The Spencer Research Training Grant at the Penn Graduate School of Education: Implementation and Effects
by Thomas A. Kecskemethy - 2008
Background/Context: The Research Training Grant (RTG) program at the University of Pennsylvania’s Graduate School of Education aimed to create strong research training experiences for predissertation fellows through generous financial aid, mentored research apprenticeships, and cocurricular experiences. Collectively these offerings sought to broaden knowledge of urban education and exposure to diverse research methods. Initiated in a context of significant institutional growth and change, the RTG also sought to improve the research training experiences of PhD students outside the RTG program, making broader discussions of urban education, educational research, and social research more integral to the general PhD student experience and to the life of the school. This was attempted with the launch of a schoolwide seminar series on educational research, the introduction of an annual student research symposium administered by the RTG fellows, and continuing faculty attention to policies affecting doctoral student mentoring and research training.

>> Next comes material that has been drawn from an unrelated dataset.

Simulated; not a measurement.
{"formula": "C", "space_group": "Fd-3m", "property": "the electronic permittivity and Born charges in a chosen functional, on the same structure", "method": {"name": "the electrons' response, starting from the crystal as relaxed in r²SCAN", "program": "our DFT code", "settings": {"functional": "r2scan"}, "run_in": "r²SCAN", "as_run": ["Our DFT code calculated the response to a field by perturbation theory in r²SCAN, on the structure from r²SCAN."], "by_quantity": ["birefringence: r²SCAN, on the structure from r²SCAN, of the electrons alone, at long wavelengths; in size", "electronic permittivity: r²SCAN, on the structure from r²SCAN", "refractive index: r²SCAN, on the structure from r²SCAN, of the electrons alone, at long wavelengths"], "in_general": "Perturbation theory in the chosen functional, with no U, gives the electrons' response to a uniform field, with local fields and exchange and correlation. The structure and magnetic order stay the ground state's, so a difference between functionals is the electrons' alone. Against about 20 crystals' measurements, the mean permittivity in PBEsol was typically 10% high, in r²SCAN 4% high and in HSE06 2% off, more at narrow gaps. Our DFT code, or in a repeat VASP, gives the permittivity and the Born charges, and our own scripts impose the crystal's symmetry and the charges' sum rule, and take square roots for the indices."}, "notes": ["Our DFT code calculated the response to a field by perturbation theory in r²SCAN, on the structure from r²SCAN.", "The Born charges are zero by symmetry."], "values": {"electronic_permittivity_in_r²SCAN": 5.78, "refractive_index_in_r²SCAN": 2.404, "birefringence_in_r²SCAN": 0}, "structure": {"origin_choice": 2, "cell": {"a": 3.56}, "sites": [["C", "8a", 0.125, 0.125, 0.125]], "relaxed_in": "r²SCAN", "starting_structure": "a measured one from the Crystallography Open Database"}, "notes_on_the_results": {"notes": ["Electronic permittivity ε∞, with the ions held: 5.78. Well below the gap and above the vibrations, the mean gives a refractive index of 2.404."]}, "run_times": {"this_calculation": ["Our DFT code, r²SCAN single point (2 atoms, 9×9×9 k-mesh): 1 s on 4 vCPUs (Intel Xeon).", "Our DFT code, r²SCAN DFPT permittivity and Born charges with their ground state (2 atoms, 9×9×9 k-mesh, 10×10×10 k-mesh for the field's response in a reduced basis): 5 s on 4 vCPUs (Intel Xeon).", "Together these used 24 vCPU-seconds."]}}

Purpose/Objective/Research Question/Focus of Study: The article describes the aims and organization of the program and discusses strengths and challenges identified by students and faculty.
Research Design: This is a qualitative case study.
Conclusions/Recommendations: The operation of the RTG program at Penn offers several insights into how education schools might get the most out of their investments in doctoral students and doctoral education: (1) Its support of rigorous, discipline-based research training complemented by opportunities for interdisciplinary exposure seems to be important. Further, such initiatives are systematically supported with investments by the faculty and the administration. (2) The opportunity for students to approach research and problems of practice from multiple disciplinary perspectives was a significant perceived benefit of the RTG program’s operation at Penn. (3) A flexible model of research apprenticeship, creative seminars, and symposia all helped to illuminate the strengths and limitations of discipline-based research. (4) Penn GSE PhD students who engaged in discussions that promoted epistemological diversity were better off for it. This sort of work is unlikely to occur at the level of the individual degree program, so engagement and support from the whole faculty are implied. (5) “Institutionalizing” these sorts of experiences and opportunities for students may mean consideration of structures and supports for doctoral student training that are unconventional, multidisciplinary, and collaborative.